A devolution revolution is a major transfer of power from a central government to a subordinate unit of government. Devolution alleviates some of the inefficiencies present in centralized governments that govern a large geographic region. The period from the 1970s to the 1990s saw a major devolution revolution throughout the western world.
Devolution occurs when a national government passes statutes that transfer some of its authority to lower levels of government. This takes place in both unitary and federal systems. The difference is that a unitary government can take back the delegated powers at any time, whereas a federal government cannot, because the states enjoy co-sovereignty with the national government..
A devolution revolution involves major transfers of power. The 1970s was the beginning of a devolution revolution across Europe and the United States. Prior to this time, central governments had been inclined to amass power, especially in response to World War II and the Cold War.
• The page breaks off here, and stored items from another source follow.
According to HISS, D022 TaNi3 has a volume per atom of 12 A^3/atom. Measurements on TaNi3 (I4/mmm) find a volume of 12.26 Å³/atom (diffraction).

At the HSE level, Zr2Zn3Ge (Pmm2, No. 25) shows a volume per atom of 17 A^3/atom.

At the HSE level, Sr2Ag6Al3Ga (P-6m2, No. 187) shows a volume per atom of 21 A^3/atom.

According to PET-OMat-S (machine-learned potential), BaHfP2O8 (C2/m) has a volume per atom of 15 A^3/atom.

According to rev-vdW-DF2, gallium monosulfide (R3m, No. 160) (+1.5% biaxial strain in the (0001) plane) has a volume per atom of 22 A^3/atom. As measured, unstrained GaS (P63/mmc) has a volume of 21.57 Å³/atom (diffraction).

At the optB88-vdW level, La6Sb3Se2S (C2/m, No. 12) (+3% uniaxial strain along [010]) shows a volume per atom of 32 A^3/atom.

According to LDA, CaIrP (P-6m2, No. 187) has a volume per atom of 19 A^3/atom.

According to HSE, LaSi3Ge2 (Imm2, No. 44) has a volume per atom of 19 A^3/atom.

At the LDA level, SrCu2O2 (I4_1/amd, No. 141) (+0.8% uniaxial strain along [110]) shows a volume per atom of 14 A^3/atom.

At the r²SCAN level, CaMgGe (P6_3mc, No. 186) shows a volume per atom of 23 A^3/atom.

At the HSE06+D3(BJ) level, Ti3Se2S4 (C2/m, No. 12) shows a volume per atom of 19 A^3/atom.

At the r²SCAN level, Pt2MgGa (P4/mmm, No. 123) shows a volume per atom of 15 A^3/atom.

According to PET-OMAD-S (machine-learned potential), Y2TaNbO8 (C2, No. 5) has a volume per atom of 12 A^3/atom.

According to MACE-MPA-0 (machine-learned potential), MnP-type nickel monogermanide (-0.8% biaxial strain in the (010) plane) has a volume per atom of 14 A^3/atom. Measurements on unstrained NiGe (Pnma) find a volume of 13.40 Å³/atom (diffraction).

According to BLYP, tetragonal platinous sulfide has a volume per atom of 20 A^3/atom. In the lab, it shows a volume of 18.36 Å³/atom (diffraction).

According to WC, delafossite YCuO2 (R-3m, No. 166) (+1% biaxial strain in the (11-20) plane) has a volume per atom of 15 A^3/atom.

At the HSE level, TaNiCu4 (F-43m) shows a volume per atom of 12 A^3/atom.

According to HISS, ordered Cd0.25Hg0.75Te (R3m, No. 160) (at 0.5 GPa) has a volume per atom of 34 A^3/atom.

At the r²SCAN level, CsAgC2 (P4/mmm, No. 123) shows a volume per atom of 30 A^3/atom.

At the r²SCAN level, BeZn2STe2 (P63mc) (-1.5% biaxial strain in the (11-20) plane) shows a volume per atom of 23 A^3/atom.

According to vdW-DF, MgCdC2N4 (R-3m, No. 166) (2 + 2 superlattice) has a volume per atom of 13 A^3/atom.

According to r²SCAN, CsRbLiGaH6 (P3m1, No. 156) has a volume per atom of 15 A^3/atom.

At the GGA-PBEsol level, In4N3As (P3m1) (-3.6% uniaxial strain along [0001]) shows a volume per atom of 18 A^3/atom.

At the SevenNet-0 (machine-learned potential) level, Pt3Ni2Au (P4/mmm) (at 7.5 GPa) shows a volume per atom of 14 A^3/atom.

At the r2SCAN+rVV10 level, C15 HfV2 (Fd-3m) shows a volume per atom of 16 A^3/atom. Experiment gives it a volume of 16.54 Å³/atom (diffraction).

At the PBEsol+SOC level, NaIBr6 (R-3) shows a volume per atom of 32 A^3/atom.

At the rVV10 level, tetragonal cuprous mercuric iodide shows a volume per atom of 34 A^3/atom. As measured, Cu2HgI4 (I-42m) has a volume of 32.45 Å³/atom (diffraction).

At the HSE level, NbRuSi (P-6m2) shows a volume per atom of 15 A^3/atom.

According to r2SCAN+D3(BJ)-ATM, Sr3Zn3BiAs2H3 (R3, No. 146) has a volume per atom of 20 A^3/atom.

According to WC, MgCd2HgO4 (Cmmm, No. 65) has a volume per atom of 12 A^3/atom.

At the HSE12s+SOC level, HfPdCuGa2 (I-4m2, No. 119) shows a volume per atom of 16 A^3/atom.

According to SOGGA, SrLu2S4 (Fd-3m) has a volume per atom of 26 A^3/atom.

That began to change in the '70s when Scotland and Wales began calling for greater political independence. Their wishes were realized in 1999, when the British Parliament ceded powers to the Welsh Assembly and created a Scottish Parliament.
France had the most centralized government in Europe. Local authorities even had to receive authorization from the national government to name streets. Throughout the 1980s, the national government significantly transferred power to the three sublevels of government.
The 1980s was also a time of devolution in the United States. During this decade the federal government transferred administration authority over many welfare programs to state governments.